- Self - Former Director, Office of Special Investigation against War Crimes (US Justice Department): The strategy of the Prosecutors was to convict the defendants using their own words and their own recording of their criminal deeds.
- Self - Historian: The written word was absolutely inadequate to describing what had happened. An ordinary criminal situation, you know, you're walking down the street and someone puts a gun to your chest and demands your money. We can all imagine that. But, you couldn't imagine what happened in the Nazi reign of terror. And the only compelling way to do that, I think, really, was through film.
- Budd Schulberg: Someone asked me what was almost like the most horrifying moment of all the horrifying moments. And I said I think it may be in the - in that German film on - on Warsaw. They show just where the poor emaciated bodies are being buried. And they have a cameraman, a German cameraman, right down deep in the pit shooting up as these emaciated, naked bodies are being flung past him. They are actually doing - they are not exposing from the other side - this is them, photographing what they were doing, including the most unbelievable, I mean, women with infants were being thrown down past the cameraman.
- Self - Assistant to the French Judge at Nuremberg: I was 21 or 22 years old. It was extremely disturbing. These horrific images were being shown at the very beginning of the trial, and they provoked considerable emotion, even among the defendants, who could no longer say that it hadn't happened. The vision of corpses being pushed by bulldozers - it was an abomination.
- Self - Memorium Nürnberger Prozesse: [referencing "The Nazi Plan", second film shown at the Nuremberg Trial] Both Schulbergs, I would say, were very much responsible for shaping our image. Even today, most documentaries made about the so-called Third Reich, go back to footage that was systemized and gathered for that film. Everyone is going to that source and uses it.
- Self - Assistant to the French Judge at Nuremberg: It created a terrible shock. Even the defendants who had been saying, "We didn't know about it" - even they were forced to confront the horror. That was a clever move by Jackson, to show these horrific images so early in the trial.
- Self - Specialist for visual German Propaganda in Word War II: At the very least, it's a remarkable coincidence that we have all these film fires for a period of time. It's likely that there was a systematic policy to destroy incriminating film.

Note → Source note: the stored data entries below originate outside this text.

Simulation summary

C absorbed interstitially just under the (100) surface of Ir, 1.7 × 10¹⁴ C atoms/cm², most stable position down to a depth of 2.15 Å
functional: RPBE on rescaled rev-vdW-DF2 geometries
remark: the same calculation in rev-vdW-DF2 missed its lab check on pure metals; the real surface reconstructs, unlike this one
E_abs(C) relative to gas-phase CH4 minus 2 H2 (negative = energetically favorable): 3.71 eV
E_rel with respect to C_ads: 2.47 eV

ring-opening reaction of cyclo[CCCH2CH2CH(O)CH]* to adsorbed CCH2CH2CH(O)CHC over W(110)
functional: rev-vdW-DF2
C–C separation in the transition state of the bond undergoing scission: 1.94 angstrom
imaginary frequency of the transition state (magnitude, rigid slab): 356 1/cm
Q_ads^TS (Bader, net): -2.25 e
zero-point energy contribution to the forward activation barrier: -0.07 eV

gas-phase reaction e + SnCl3(O2CH) → O2CH⁺ + SnCl3⁻ + e (ion-pair formation, rearranged cation)
functional: B2GP-PLYP-D3(BJ)//ωB97X-D3(BJ)
remark: not checked against measurements
thermodynamic threshold energy at 0 K: 6.96 eV

c-Si, Ag_Si–H_i, charge -1, Cs symmetry, local vibrational mode: the 2nd highest of 2
functional: HSE06 at r2SCAN's lattice
ω_harm (64-site cell, 1 k-point): 1166 1/cm

reaction Co(Me-amd)2(g) + Al(N(CH3)2)3(g) → CoAl(s) + 3 CH3NCH2(g) + 2 CH3CN(g) + C2H4(g) + 2 HCN(g) + 9/2 H2(g), Me-amd: N,N'-dimethylacetamidinate
functional: optB88-vdW//rev-vdW-DF2
remark: this method missed its lab check, putting depositions too far uphill
reaction energy (electronic): 8.03 eV
reaction free energy ΔG(T = 200 °C, pi = 1 bar for each gas): -0.58 eV
reaction free energy ΔG(T = 300 °C, pi = 1 bar for each gas): -2.06 eV
reaction free energy ΔG(T = 400 °C, pi = 1 bar for each gas): -3.54 eV

gas-phase reaction e + SiFCl2Br → SiCl2Br + F⁺ + 2e
functional: PBE0-D3(BJ)//ωB97X-D3(BJ)
remark: not checked against measurements
thermodynamic threshold energy at 0 K: 23.68 eV

*CH3C → *CH3 + *C on C49-TiSi2(021) (Si-terminated, cell axes a < c < b)
functional: rev-vdW-DF2
remark: not checked against measurements
reaction energy at infinite separation of the adsorbed species: -0.40 eV

Si substituting for Cu at the metastable form of the coincidence interface of Al-terminated θ-CuAl2(001) with Ta-terminated WC-type TaN(0001), lowest-energy site, one solute atom per 1.08 nm², 3:15 surface unit cell match, twist angle 15°, TaN strain 0.1% and -3.7%
functional: r2SCAN meta-GGA
remark: an idealized interface, with no sites tried inside the TaN; the clean interface may be only metastable
solute-to-nearest-Cu distance for the Si solute: 2.27 angstrom
solute-to-nearest-Ta distance for the Si solute: 2.62 angstrom
solute-to-nearest-Al distance for the Si solute: 2.66 angstrom
Voronoi cell volume of the Si solute: 15.4 Å³

tetragonal (P42/nmc) ZrO2 with Y on 6.25% of the cation sites and Ta on 6.25% of the cation sites, clamped to the polar phase's (001) plane at 0% biaxial strain, in its own lowest orientation, one quasi-random Zr28Y2Ta2O64 cell
functional: DFT-LDA
remark: the same calculation in r2SCAN+rVV10 missed its lab check
relative energy (polar Pca2_1 film = 0): 15.3 meV per formula unit

CrB4 (chromium boride) [Pnnm, orthorhombic], r2SCAN cell and atomic positions, with b > a > c
functional: DFT (PBEsol)
G/A (ballistic) across (001): 0.108 ×10¹⁵ S/m²
G/A (ballistic) across (100): 0.235 ×10¹⁵ S/m²
G/A (ballistic) across (010): 0.185 ×10¹⁵ S/m²
G/A (ballistic) across (110): 0.214 ×10¹⁵ S/m²
G/A (ballistic) across (101): 0.154 ×10¹⁵ S/m²
G/A (ballistic) across (011): 0.132 ×10¹⁵ S/m²

methylated a-SiO2 (SiOCH model) with 2.8 Si-CH3 and 1.4 OH per nm², reaction [C4H12NSi]* + Ru(chd)(CO)3 → [C4H12NSi]Ru(chd)(CO)2* + CO (Ru(chd)(CO)3 = tricarbonyl(1,3-cyclohexadiene)ruthenium) at a full inhibitor layer of bis(dimethylamino)dimethylsilane (bound by SiMe2(NMe2)2 + H* → SiC4H12N* + C2H7N; 0.7 per nm²), 1.45 nm² slab cell, gas phase at 10 Pa
functional: transition-state theory on r2SCAN+rVV10
remark: not checked against measurements; an unconfirmed saddle; one patch of a glass that a learned potential made; the slab may have a lower form; with estimated vibrations
common logarithm of the net per-site reaction rate in s⁻¹ at 150 °C, competition from other reactions ignored: -17.4
common logarithm of the net per-site reaction rate in s⁻¹ at 250 °C, competition from other reactions ignored: -14.4
common logarithm of the net per-site reaction rate in s⁻¹ at 350 °C, competition from other reactions ignored: -12.3

the reaction Al(Me-amd)(CH3)2* → Al(Me-amd)(CH3)* + CH3* on Al/Ir-terminated IrAl(110), Me-amd: N,N'-dimethylacetamidinate
functional: rev-vdW-DF2
remark: this method missed its lab check; the barrier may be too low, as DFT didn't follow the whole path
forward activation barrier from the adsorbed reactant: 0.39 eV
ETS relative to the gas-phase reactant: -1.59 eV

the reaction Al(CH3CH(CH2)CH3)2I* → Al(CH3CH(CH2)CH3)2* + I* on Al-terminated Al3Ti(110)
functional: RPBE//rev-vdW-DF2
remark: no saddle, as the path falls straight to the products; further bonds break past the saddle
energy of the highest point on the proposed path relative to the adsorbed reactant: 0.00 eV
apparent barrier along the proposed path, referenced to the gas-phase reactant: -0.03 eV

non-crystalline InGaZnO4, O atom (bonded to 1 In, 1 Ga and 2 Zn; 3.15 Å from the defect) at an O vacancy holding two H (charge +2; as one H on metal and a hydroxyl; the missing O was bonded to 1 Ga and 3 Zn; nearest metals Zn at 1.8 Å, Zn at 1.9 Å, Zn at 2.7 Å, Ga at 3.1 Å and In at 3.4 Å)
functional: LAK on r2SCAN geometries
remark: such values missed their lab check; a learned potential made the glass; the sign means little, as η is near 1
nuclear quadrupole coupling constant C_Q of ¹⁷O: 1.87 MHz

[Au(CH2N5)(H2O)] in aqueous solution, linear, singlet, ligand bound by 1 ring N; ligand, in any protonation state: 5-aminotetrazolate
functional: ωB97M-V/SMD//B3LYP-D4 with 12 explicit outer waters
total intrinsic atomic orbital (IAO) charge on the outer waters: -0.07 e

unsupported 5-cation-layer HfO2 (-111) slab cleaved from the monoclinic P21/c phase, each surface carrying 4 added HF per 44 Å²
functional: r2SCAN on r2SCAN+rVV10 geometries
remark: not checked against measurements; sensitive to the arrangement of H
absolute electrostatic potential energy difference between the vacuum regions on either side of the slab: 0.00 eV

- Budd Schulberg: Major Avenarius, I'll never forget him, and he says, "I don't understand why is it a young naval officer coming into Soviet-controlled Germany. I just don't understand what you're doing?" So, I said, "Look, it's a long story, Major, but, we're part of the - of the - of Commander John Ford's..." I kind of got that far and he said, "John Ford!" In one word, he said, "John Ford!" He said, "You know John Ford?" And I said, "Yeah, we work - he's our boss." Well, he says, like, "I have written two books about John Ford." He - it turns out that this man is the biggest expert on John Ford in the world. He wants to know movie by movie by movie - every single one. He got so excited, he said, "Remember that shot in 'Young Abe Lincoln,' when Henry Ford has his foot put up on a desk and they're shooting it - remember the angle?" Now, he's our friend. He'd really do anything for us. He said, "Come on." He's got all the negatives of films that we'd been looking for. And he actually said, like, "Bring a truck. You can take anything you want."
- Self - Former Director, Office of Special Investigation against War Crimes (US Justice Department): That's why I think they made this film. They wanted to make sure the world didn't forget and that the world would learn these lessons. Unfortunately, we still have a lot to learn.
- Self - Memorium Nürnberger Prozesse: During the Marshall Plan, millions of millions of dollars were invested in, not only in Germany but in the whole of Europe, but also in Germany to help them recover their economy, to bring them forth. And this, of course, collides with the idea of punishing war criminals. Bulldozers pushing the dead bodies in mass graves, that would clearly - yeah - that would clearly harm the idea of helping these people.
- Self - Daughter of Stuart Schulberg: It wasn't just an accident that this film was not released in American theaters, it was a government decision.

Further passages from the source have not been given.